* Dollar hovers near five-week low vs basket of currencies
* Stronger yen hurts Tokyo’s Nikkei, down 3 pct
* Asian shares edge higher
By Dominic Lau
TOKYO, July 26 (Reuters) - Tokyo shares tumbled on Friday on the back of a stronger yen and the dollar languished at a five-week low against a basket of currencies as investors waited for clarity on U.S. stimulus at the Federal Reserve’s policy meeting next week.
European shares were expected to open higher, with London’s FTSE 100 seen up as much as 0.4 percent and Frankfurt’s DAX indicated up 0.7 percent, while the S&P 500 index futures added 0.2 percent.
A Wall Street Journal report that the Fed may debate changing its forward guidance to help ram home its message that it will keep interest rates low for a long time to come put the dollar on the back foot overnight.
But most economists and traders still expect the Fed could start tapering its monetary stimulus in September.

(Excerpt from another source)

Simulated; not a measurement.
{"material": "amorphous Zr₀.₇Al₀.₃O₁.₃₅N₀.₃₄ on GaN", "family": "amorphous insulators on GaN and silicon carbide", "design": {"channel": "GaN", "host": "Zr", "guest": "Al", "share": 0.3, "nitrogen": 0.2}, "what": "band alignment of amorphous Zr₀.₇Al₀.₃O₁.₃₅N₀.₃₄ on GaN(0001)", "method": "The line-up is the mean of 10 stacks in r²SCAN, and the insulator's edges are the median of 6 vibrating cells in dielectric-dependent PBE0. All were quenched with the learned potential PET-MAD. The channel's edges are HSE06's, with spin–orbit coupling. The code is our DFT code, but for the channel's lattice and spin–orbit shift and the permittivity, which are VASP's. The interfaces are abrupt, with no interlayer. A stack has a gap if r²SCAN gives it over 0.3 eV at its one k-point. The others are averaged in, and the barriers are unsound if they are the majority. The optical permittivity is from r²SCAN in VASP.", "check_against_measurements": {"summary": "Barriers for holes were compared with 18 photoemission values from three groups, mostly of simple oxides on GaN. A change of insulator within one group's values was 0.63 eV off, against 1.03 eV for predicting no change, but among the metal oxides alone it was hardly better than predicting no change. Barriers for electrons failed the same check (1.6 eV off, no better than no change), and oxynitrides, the interface's own dipole and the other properties are unchecked.", "properties": {"barrier for holes": {"bar": "missed, with an error in a change of 0.63 eV, where 0.5 was allowed and predicting no change gives 1.03", "least_change_taken_as_resolved": "0.65 eV"}}, "failed": {"barrier for electrons": "an error in a change of 1.63 eV, against a bar of 0.50 and 1.60 for predicting no change"}}, "known_limit": "Against 12 measured cases on GaN and SiC, ten of this method's conduction edges were within about 0.8 eV, as often high as low. MgO's was about 3 eV too low, and that of an oxide of Al and Ti 1.5 eV too high. So a change in the barrier for electrons between insulators was no better than predicting none.", "caveats": ["By our own rule, a cell is partly crystallised if its cations' strongest Bragg peak is over half a perfect crystal's. Glassy ones have 0.15 to 0.4 of it, and some lie between.", "The hybrid's gaps of these glasses can miss those of real films by about 2 eV either way. Silica's is 9.9 eV against a measured 8.9 (Afanas'ev and Stesmans, 2000), and MgO's barriers on GaN are 2.3 eV for holes and 0.1 for electrons, against a measured 1.2 and 2.8 (Supardan and colleagues, 2019)."], "against_photoemission": "This very pair wasn't compared. In the check's ZrO₂ on GaN, the insulator's conduction edge over the channel's valence edge is 0.32 eV below one group's measured value, and the barrier for holes is 0.75 eV above one group's measured value. Nitrogen moves the valence edge, and this design may miss by another amount.", "percent_of_stacks_with_a_gap": 100.0, "channel_gap_ev": 3.154, "values": {"electron_barrier_ev": 1.113, "hole_barrier_ev": 0.216, "insulator_gap_ev": 4.483, "density_g_cm3": 4.808, "optical_permittivity": 4.644}, "standard_errors_of_sampling": {"electron_barrier_ev": 0.091, "hole_barrier_ev": 0.101, "insulator_gap_ev": 0.058, "density_g_cm3": 0.036, "optical_permittivity": 0.048}, "partly_crystallised_but_counted_with_the_rest": {"stacks": "0 of 10", "cells_of_the_glass": "0 of 6"}, "definitions": "The barrier for holes is the channel's valence edge less the insulator's, and that for electrons is the insulator's conduction edge less the channel's. By our own rule, the glass's valence edge passes over one filled level for every 20 anions, which in oxides usually puts it 0.2 to 0.7 eV under the highest, and with nitrogen can put it further. Its conduction edge passes over up to as many empty levels that are spread over fewer than ten atoms.", "run_times": ["r²SCAN and HSE06 on the channel's crystal in our DFT code (4 atoms): 11 s on 16 vCPUs (Intel Xeon).", "melt, quench and vibrations of the glass with PET-MAD, 6 runs (107 atoms): 2,417 to 2,640 s each on 4 vCPUs (AMD EPYC).", "r²SCAN relaxation of the glass in our DFT code, 6 runs (107 atoms): 113 to 660 s each on 16 vCPUs (AMD EPYC, Intel Xeon).", "levels of the glass in our DFT code, once with HSE06 and twice with dielectric-dependent PBE0, 6 runs (107 atoms): 195 to 396 s each on 16 vCPUs (AMD EPYC).", "melt and quench of the insulator on the channel with PET-MAD, 10 runs (291 atoms): 698 to 1,657 s each on 16 vCPUs (AMD EPYC, Intel Xeon).", "r²SCAN relaxation of the stack in our DFT code, 10 runs (381 atoms): 311 to 2,048 s each on 16 vCPUs (AMD EPYC, Intel Xeon)."]}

The dollar eased 0.3 percent against a basket of major currencies to be not far from a five-week low touched on Thursday.
Against the yen, it was down 0.6 percent at a two-week low of 98.615 yen. The euro was steady at $1.32810, after gaining 0.6 percent overnight on the back of positive economic reports from the euro zone.
Bank of America Merrill Lynch recommended investors to buy the dollar index and sell bonds, however.
“As summer ends, Great Rotation leadership should resume,” it wrote in a note.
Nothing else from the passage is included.